4. Year-round probabilistic analysis

The flows on the system over the next 10 years are uncertain. This is caused by a range of generation sources that can be variable and intermittent within the different boundaries presented in chapter 3. When high wind, solar and other embedded sources are at their peak output at the same time, it can lead to severe network constraints and in some cases, this can be very expensive.

Probabilistic analysis looks at year-round conditions. It captures more snapshots, building on what we already do in the previous Chapter 3, by assessing many generation and demand background conditions that the system could face.  

This could lead to more informed network investment and operational planning decisions, by considering the potential risk and the cost involved to mitigate it. 

In ETYS 2019, we showed how the probabilistic approach can provide more information on the transmission network’s requirements and performance.
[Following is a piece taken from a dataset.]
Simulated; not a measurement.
{"formula": "CoCr3(PO4)4", "space_group": "Pm", "property": "effective masses", "method": {"name": "r²SCAN+U without spin–orbit coupling or phonons, as the bare bands' conductivity masses, averaged over each edge's carriers at 300 K", "program": "The DFT code and BoltzTraP2 26.3.1"}, "notes": ["A carrier's mass is the harmonic mean over directions.", "The distance to the next band is the least at one k-point, among the states within 0.1 eV of the edge.", "A density-of-states mass is that of one band with both spins which would hold as many carriers.", "The moments are held in their order, which a real crystal may have lost at 300 K. Another order, even of nearly the same energy, can halve or double a heavy mass.", "Values are capped at 50 mₑ. A heavier mass is only rough, and the interpolation's noise can make it far too light.", "These masses can depend strongly on the U, and with the same U two codes differed by a quarter in one of our tests. Real carriers in such a crystal may hop as small polarons, which are left out.", "Coordinates of k are in the reciprocal axes of the conventional cell.", "The remaining notes are on the crystal's structure and ground state.", "In our tests on oxides, the gap in r²SCAN with a U missed measured ones by 0.5 eV on average, and was about as often too wide as too narrow.", "r²SCAN+U can choose the wrong magnetic order, or give one to a crystal that really has none."], "caution": "Some of these results are doubtful; see the notes after them.", "values": {"electron_mass_mₑ": 27, "electron_masses_by_direction_mₑ": {"along a": 10, "along b": "over 50", "along c": "over 50"}, "electron_density_of_states_mass_mₑ": 9.3, "effective_density_of_conduction_states_at_300_K_per_cm3": 7.2e+20, "conduction_bottom_at": "zone-boundary point k = (0.5, 0.5, −0.5)", "distance_to_the_next_conduction_band_of_its_spin_eV": 0.01, "distance_to_the_conduction_bottom_of_the_other_spin_eV": 2.83, "hole_mass_mₑ": 3.7, "hole_masses_by_direction_mₑ": {"along c": 2.3, "along a": 3.3, "along b": 16}, "hole_density_of_states_mass_mₑ": 3.4, "effective_density_of_valence_states_at_300_K_per_cm3": 1.6e+20, "valence_top_at": "zone-boundary point k = (0, 0.5, 0)", "distance_to_the_next_valence_band_of_its_spin_eV": 0.11, "distance_to_the_valence_top_of_the_other_spin_eV": 0.89}, "structure": {"cell": {"a": 4.719, "b": 5.658, "c": 9.702, "beta": 90.85}, "sites": [["Co", "1a", -0.0061, 0, 0.0096], ["Cr", "1a", 0.3906, 0, 0.5087], ["Cr", "1b", 0.4971, 0.5, 0.0473], ["Cr", "1b", 0.8923, 0.5, 0.5474], ["P", "1a", 0.5558, 0, 0.1893], ["P", "1a", 0.8364, 0, 0.6895], ["P", "1b", 0.0633, 0.5, 0.867], ["P", "1b", 0.3252, 0.5, 0.3648], ["O", "1a", 0.1508, 0, 0.6661], ["O", "1a", 0.2367, 0, 0.1616], ["O", "1a", 0.614, 0, 0.3426], ["O", "1a", 0.7806, 0, 0.8433], ["O", "1b", 0.1216, 0.5, 0.7139], ["O", "1b", 0.2583, 0.5, 0.2126], ["O", "1b", 0.6413, 0.5, 0.3902], ["O", "1b", 0.7482, 0.5, 0.8918], ["O", "2c", 0.2208, 0.2907, 0.9418], ["O", "2c", 0.1739, 0.2899, 0.4426], ["O", "2c", 0.7025, 0.2123, 0.1157], ["O", "2c", 0.6794, 0.2098, 0.6137]], "relaxed_in": "r²SCAN+U (U = 2.3 eV on Co and 1 eV on Cr)", "starting_structure": "a calculated one from the Materials Project"}, "ground_state": {"method": "r²SCAN+U", "program": "dft", "energy_above_hull_meV_per_atom": 34, "magnetic_order": "ferrimagnetic", "kind_of_order_is_decided_in_this_method": false}, "notes_on_the_results": {"notes": ["Electrons, whose edge lies at the zone-boundary point k = (0.5, 0.5, −0.5): 10.2 mₑ along a, 110 along b and 280 along c, with a harmonic mean of 27.1. Their density-of-states mass, that of one band with both spins which would hold as many carriers as all their valleys do, is 9.34 mₑ. At the edge's own wavevector, the next band of its spin lies 0.24 eV higher. Among the states within 0.1 eV of the edge, that vertical distance falls to about 0.01 eV. The other spin's edge lies about 2.83 eV higher.", "HSE06 puts the valence top at zone-boundary point k = (0.5, 0, 0), so the holes' masses may differ from these.", "The gap of these bands, 0.82 eV, is well under HSE06's, 2.22, but HSE06 can overstate the gaps of such compounds, so either may be the nearer."], "on_the_method": {"known_error": "We have no test on magnets or on bands as narrow as its electrons' and holes', whose masses depend strongly on the functional and the U, and whose real carriers often hop as small polarons."}}, "run_times": {"this_property": ["r²SCAN+U single point with band energies, 5 runs (24 atoms, 168 k-points, spin-polarised): from 45 s (bands at 57 k-points) to 2.1 min (bands at 320 k-points) on 16 vCPUs (AMD EPYC), summing to 7.7 min.", "BoltzTraP2, band interpolation and Boltzmann transport (24 atoms, 7 bands, 571 irreducible k-points): 6 s on 4 vCPUs (Intel Xeon).", "Together these used 2.1 vCPU-hours."]}}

This year, we have extended this and our tool capabilities to now include: 

  • power flow control devices such as Quadrature-Booster (QB) 
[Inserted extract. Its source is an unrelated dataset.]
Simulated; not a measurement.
{"formula": "HgTl", "space_group": "Pm-3m", "property": "Bader charges", "method": {"name": "r²SCAN, with Bader's analysis of the density", "program": "our DFT code", "known_error": "In our tests on over 100 crystals, our DFT code's and VASP's mean charges of an element differed by 0.01 e in the median, and by about 0.3 e at most, in perchlorates, where our DFT code's match a calculation with all the electrons."}, "notes": ["A Bader charge is not an oxidation state: in a salt it's usually smaller, and in an alloy it also counts how the atoms share the space.", "Our own script averages the atoms' charges, and gives any maximum of the density on a bond between two like atoms of a non-metal or metalloid to those atoms.", "Electrons between the atoms, as in an electride, count as an atom's unless the density has a maximum there.", "The values leave out spin–orbit coupling."], "caution": "The crystal's structure or ground state is in some doubt; see the notes after the results.", "structure": {"cell": {"a": 3.833}, "sites": [["Hg", "1a", 0, 0, 0], ["Tl", "1b", 0.5, 0.5, 0.5]], "relaxed_in": "r²SCAN", "starting_structure": "a calculated one from the Materials Project"}, "values": {"mean_charges_e": {"Hg": -0.24, "Tl": 0.24}, "mean_basin_volumes_Å3": {"Hg": 28.8, "Tl": 27.6}}, "ground_state": {"method": "r²SCAN", "program": "our DFT code", "energy_above_hull_meV_per_atom": 8, "magnetic_order": "none"}, "notes_on_the_results": {"notes": ["The remaining notes are on the crystal's structure and ground state.", "Learned potentials relaxed some other structures of this formula and put them higher, and DFT didn't calculate them, so one may still be lower."]}, "run_times": {"this_property": ["Our DFT code, r²SCAN single point with Bader charges (2 atoms, 3,456 k-points): 5 s on 4 vCPUs (AMD EPYC)."]}}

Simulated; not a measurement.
{"kind": "the pinning of a ferroelectric domain wall by a point defect", "material": "LiNbO₃", "phase": "the lithium niobate structure (R3c, on hexagonal axes), whose non-polar parent is R-3c", "condition": "on its own relaxed lattice", "wall": "180° wall on (11-20), the Y wall", "defect": "N in place of O, with a charge of −1", "site": "at (0.625, 0.875, 0.25) of the non-polar parent's rhombohedral cell", "method": "Plane-wave PAW DFT at 0 K, with no applied field and no zero-point energy, in our DFT code, whose builds are named with the runs below. The main method is r²SCAN+rVV10, on whose forces the structures were relaxed. The periodic cell has 220 sites and two walls, and is 28 Å long. Its vectors are held at the clean cell's, midway through a step. The defect repeats every 8.9 Å along the wall, one to 82 Å², and every energy is for that area. A uniform background balances its charge, with no correction. Its images make a charged sheet, whose field can attract a wall that is more polarisable than a domain. One wall was put at 4 places, 2.6 Å apart. At each, the defect began on its own site, wherever the switching had carried that, and its diffusion wasn't searched. Deep in a domain the defect lies 8.0 Å or more from either wall. Each time DFT relaxed it, the learned potential PET-MAD then relaxed 11 shaken copies, and DFT tried the lowest other forms that it found, and those from the wall's other places, if any. A climbing elastic band joins each place to the next. It began on the clean wall's path, and on another too where PET-MAD found a lower one from other orders of the moving rows. The values in r²SCAN, PBEsol, LDA and HSE06 are single points on the main method's structures, stretched to each one's own lattice, which tend to agree better than separate relaxations would. Our DFT code's energies are on a shifted 2×2×1 k-mesh, at a cutoff of 540 eV (510 in HSE06). Its search for lower electronic states was on for each of those points, which were closed shells, without spin.", "numerical_checks": "For 20 defects in AlN, GaN and ZnO, a cell of 1.5 or 2 times the area, with longer columns, changed 19 bindings by 0.008 eV on average (4%), and one by 46% (GaN's N vacancy with a charge of +3, whose gap closes in both cells). But the barrier through the defect, less the clean wall's, fell in all but one, on average by 100% of its mean size, and in three enough to change its sign. For three defects in PbTiO₃, at 2.25 times the area, those two changes were 26% and 93%. For four at HfO₂'s Pbca wall, at twice the area, they were 10% and 117%, and for a charged vacancy the second changed sign. At another of HfO₂'s (010) walls three bindings fell by 8 to 38%, most for a charged vacancy that had held the wall partway through a step. So barriers, and such bindings, hold only for the cell that is named. Other walls of fluorites, and the niobates, hadn't been compared so. In 16 cases VASP's bindings on the same structures differed by 4% on average. Three times as many shaken copies changed none of 15 defects in AlN, HfO₂ and PbTiO₃ by over 1 meV, but shakes can miss a lower form altogether. For La paired with a vacancy in HfO₂ they missed one that is 0.7 eV lower (60% of the binding that it had seemed to have), in which several oxygens have moved, one of them into the vacancy's cage. Starts with one oxygen moved far then found it. Only fluorites can have had such starts, and the method says if they did. A relaxation can also keep a higher spin state, as Mn's did in PbTiO₃, by about 0.55 eV (more than its binding).", "series": ["The 180° wall on (11-20), the Y wall, in LiNbO₃, on its own relaxed lattice, with a defect at (0.625, 0.875, 0.25) of the non-polar parent's rhombohedral cell, in a supercell of 220 sites, changing the defect"], "lab_check": "No measured barrier or binding energy was found, nor any directly measured wall energy, so those are unchecked. The main method met all three marks on walls' structure, which were set beforehand. Across LiNbO₃'s Y wall Nb's shift changes by 55.5 pm, against an imaged 55 (1% more), and goes from −90% to +90% in 4.8 Å, against 2.6 to 5.2 (arXiv:1807.06525). The Y wall is 11% lower than the X wall, and is the one that real domains favour (as quoted in arXiv:1611.02059).", "doubts": ["Some of these results are doubtful; see the notes after them."], "frame": "The wall lies in the xy plane, with the domain A above it and B below, and a step moves it upwards, so that B grows. From the non-polar parent, A's cations are shifted against its anions towards +x, and B's towards −x, and at a 90° wall both towards +z as well. A row is a line of atoms along x.", "meanings": "The binding energy is how far the lowest of the wall's places lies below the defect deep in the domain that it prefers. It's about zero or negative for a defect that repels the wall. The highest climb is the largest rise from any place to a later one as the wall passes, where steps beyond those calculated are taken to have the clean barrier.", "binding_energy_eV": {"r²SCAN+rVV10": -0.005, "r²SCAN": -0.007, "PBEsol": -0.013, "LDA": -0.008, "HSE06": -0.003}, "energy_deep_in_B_less_that_deep_in_A_eV": {"r²SCAN+rVV10": 0.033, "r²SCAN": 0.034, "PBEsol": 0.032, "LDA": 0.029, "HSE06": 0.034}, "clean_wall's_barrier_eV": {"r²SCAN+rVV10": 0.212, "r²SCAN": 0.214, "PBEsol": 0.172, "LDA": 0.141, "HSE06": 0.219}, "barrier_of_the_step_through_the_defect_upwards_and_downwards_eV": {"r²SCAN+rVV10": [0.249, 0.137], "r²SCAN": [0.236, 0.122], "PBEsol": [0.206, 0.126], "LDA": [0.216, 0.14], "HSE06": [0.222, 0.101]}, "highest_climb_to_pass_the_defect_upwards_and_downwards_eV": {"r²SCAN+rVV10": [0.254, 0.221], "r²SCAN": [0.248, 0.214], "PBEsol": [0.219, 0.187], "LDA": [0.224, 0.195], "HSE06": [0.253, 0.219]}, "agreement": "Every method puts the defect's binding energy to the wall within 0.02 of zero. The methods disagree on the sign of the barrier of the step through the defect, as the mean of its two directions, less the clean wall's, and span 162% of the largest value. The methods agree on the sign of the highest climb to pass the defect, in the harder direction, less the clean wall's barrier, and span 59% of the largest value.", "as_the_wall_passes": {"states": ["defect deep in A", "wall 4.8 Å below the defect", "top of band 1", "wall 2.3 Å below the defect", "top of band 2", "wall 0.3 Å above the defect", "top of band 3", "wall 2.9 Å above the defect", "defect deep in B"], "energies_eV": {"r²SCAN+rVV10": [0.0, 0.046, 0.21, 0.005, 0.254, 0.117, 0.248, 0.056, 0.033], "r²SCAN": [0.0, 0.048, 0.21, 0.007, 0.242, 0.12, 0.237, 0.055, 0.034], "PBEsol": [0.0, 0.049, 0.183, 0.013, 0.219, 0.093, 0.208, 0.058, 0.032], "LDA": [0.0, 0.05, 0.158, 0.008, 0.224, 0.084, 0.222, 0.067, 0.029], "HSE06": [0.0, 0.045, 0.209, 0.003, 0.225, 0.124, 0.215, 0.048, 0.034]}}, "in_r²SCAN+rVV10": {"clean_wall_energy_mJ_per_m2": 174, "single_domain": {"lattice_Å": {"a": 5.117, "c": 13.838}, "change_of_polarisation_as_the_wall_passes_by_Berry_phases_µC_per_cm2": 165.4}, "deep_in_A": {"N in place of O": {"distances_to_the_nearest_counter_ions_Å": [1.85, 1.95, 2.09, 2.24, 3.3, 3.46], "Bader_charge": -1.47}, "furthest_move_of_a_host_atom": "Nb, by 0.14 Å"}, "deep_in_B": {"N in place of O": {"distances_to_the_nearest_counter_ions_Å": [1.84, 1.98, 2.08, 2.23, 3.3, 3.47], "Bader_charge": -1.47}, "furthest_move_of_a_host_atom": "Nb, by 0.10 Å"}, "at_the_lowest_of_the_wall's_places": {"N in place of O": {"distances_to_the_nearest_counter_ions_Å": [1.83, 2.0, 2.07, 2.26, 3.33, 3.44], "Bader_charge": -1.47}, "furthest_move_of_a_host_atom": "Nb, by 0.13 Å"}}, "from_the_last_filled_level_to_the_first_empty_one_on_the_k-mesh_deep_in_A_deep_in_B_and_at_the_lowest_place_eV": {"r²SCAN+rVV10": [2.95, 2.93, 2.92], "HSE06": [3.8, 3.78, 3.78], "with_the_walls_and_no_defect": {"r²SCAN+rVV10": 3.61, "HSE06": 4.6}}, "structure_in_r²SCAN+rVV10": {"about": "The atoms within 3.9 Å of the defect at the lowest of the wall's places, in Å from it.", "atoms": ["N 0.000 0.000 0.000", "Nb -0.914 1.279 -0.937", "Nb 1.359 -0.097 1.469", "Li 0.695 -1.676 -1.004", "Li -1.657 -0.127 1.535", "O -0.032 -1.552 2.255", "O 0.007 1.201 2.490", "O 2.331 -1.462 0.562", "O -2.344 1.519 0.535", "O 2.325 1.402 0.895", "O -2.331 -0.077 -1.671", "O -0.014 2.899 -0.354", "O 0.065 1.230 -2.661", "O -2.346 -1.810 0.638", "O 2.398 -0.306 -2.002", "O 0.006 -3.272 -0.071", "Li 0.687 2.874 1.539", "O 0.174 -1.634 -2.936", "Li 3.017 1.315 -0.996", "Nb -0.919 -3.032 1.552", "Nb 1.113 -0.116 -3.520", "Nb -3.260 -1.603 -1.050"]}, "notes_on_the_results": {"doubts": ["By symmetry the defect's site is alike in both domains, so the 0.03 eV between them comes from the cell's size, the walls' potential or a missed form."]}, "run_times": ["r²SCAN+rVV10 relaxation of the unit cell in our DFT code, with starts or steps proposed by the learned potential PET-MAD, and its Berry phases (10 atoms): 77 s on 8 vCPUs (AMD EPYC).", "r²SCAN+rVV10 relaxations and elastic bands of a clean wall in our DFT code, with starts or steps proposed by the learned potential PET-MAD (110 atoms): 1,343 s on 8 vCPUs (AMD EPYC).", "r²SCAN+rVV10 single points in our DFT code, with a search for lower electronic states, 3 runs (110 to 220 atoms): 279 to 1,583 s each on 16 vCPUs (AMD EPYC, Intel Xeon).", "r²SCAN+rVV10 relaxations and elastic bands of the clean wall in the defect's cell, in our DFT code, with starts or steps proposed by the learned potential PET-MAD (220 atoms): 1,283 s on 32 vCPUs (AMD EPYC).", "r²SCAN+rVV10 relaxations of the defect with the wall at one place, in our DFT code, with starts or steps proposed by the learned potential PET-MAD, 6 runs (220 atoms): 214 to 1,115 s each on 16 vCPUs (AMD EPYC, Intel Xeon).", "r²SCAN+rVV10 relaxations in our DFT code, where the defect's forms at the wall's places differed, from each other's: 12 s on 16 vCPUs (Intel Xeon).", "r²SCAN+rVV10 elastic bands of one step of the wall, in our DFT code, with starts or steps proposed by the learned potential PET-MAD, 3 runs (220 atoms): 1,290 to 3,010 s each on 16 vCPUs (AMD EPYC, Intel Xeon).", "r²SCAN relaxation of the unit cell in our DFT code, with starts or steps proposed by the learned potential PET-MAD, and its Berry phases (10 atoms): 94 s on 8 vCPUs (AMD EPYC).", "r²SCAN single points in our DFT code, with a search for lower electronic states, 2 runs (220 atoms): 487 to 2,189 s each on 16 vCPUs (AMD EPYC, Intel Xeon).", "PBEsol relaxation of the unit cell in our DFT code, with starts or steps proposed by the learned potential PET-MAD, and its Berry phases (10 atoms): 50 s on 8 vCPUs (AMD EPYC).", "PBEsol single points in our DFT code, with a search for lower electronic states, 2 runs (220 atoms): 149 to 996 s each on 16 vCPUs (AMD EPYC, Intel Xeon).", "LDA relaxation of the unit cell in our DFT code, with starts or steps proposed by the learned potential PET-MAD, and its Berry phases (10 atoms): 43 s on 8 vCPUs (AMD EPYC).", "LDA single points in our DFT code, with a search for lower electronic states, 2 runs (220 atoms): 140 to 524 s each on 16 vCPUs (AMD EPYC, Intel Xeon).", "HSE06 relaxation of the unit cell in our DFT code, with starts or steps proposed by the learned potential PET-MAD (10 atoms): 138 s on 8 vCPUs (AMD EPYC).", "HSE06 single points in our DFT code, with a search for lower electronic states (220 atoms): 99 s on one H200.", "HSE06 single points in our DFT code, with a search for lower electronic states (220 atoms): 156 s on one H100."]}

  • optimisation techniques, for setting of these devices for both pre-fault (preventative) and post-fault (corrective) conditions  

  • an improvement to our statistical analytics

  • addition of data mining capabilities to help us understand year-round requirements, drivers, and opportunities.  

We are also exploring the development pathway for our probabilistic tool and in future publications we will showcase some improvements that we hope to implement.

We’re working with academia to understand how use this analysis this under the many generation and demand scenarios that could happen across a year.

We’re hoping this allows us to investigate a broader range of options that could improve year-round boundary performance. We’ll provide more detail in the case study section of this chapter.

How do we do this?

The analysis looks at year-round conditions and we can identify the most likely conditions that the system must be able to accommodate, as well as some rare extreme conditions. 

Although these rare conditions may only occur for a relatively short duration over a year, it is important to understand the additional requirements that such an outcome would impose on the NETS. 


1. Prepare snapshots

We start the analysis by looking at a snapshot of the system and seeing what generation, demand and assets are connected on the system at that time. From this, we can see what is happening on the system, what constraints are active and the drivers behind them. 

For example, if we were looking at a snapshot of a summer afternoon, we could see large amounts of embedded solar with minimal demand on the system and identify what constraints are reaching their limit. 

In our analysis we look at 10 different snapshots for every hour, which represents approximately 87,600 scenarios across the course of the year

Similarly, if we were looking at a snapshot with a large amount of wind generation instead we could see if different issues arise on the system as a result.

2. Identifying acceptable and unacceptable outcomes

An “acceptable” outcome is where the network does not see any thermal overloads after a credible fault has occurred in a snapshot or a scenario and an “unacceptable” outcome is when the network sees at least one thermal overload after a credible fault condition has been applied to the network.

To identify acceptable and unacceptable outcomes, we assess many power transfer scenarios across a boundary, based on how likely it is to occur and then summarise this in a probability distribution chart on the right.

From the graph, the blue line shows the number of acceptable outcomes that have occurred, and the red line shows the number of unacceptable outcomes for a particular level of power flow.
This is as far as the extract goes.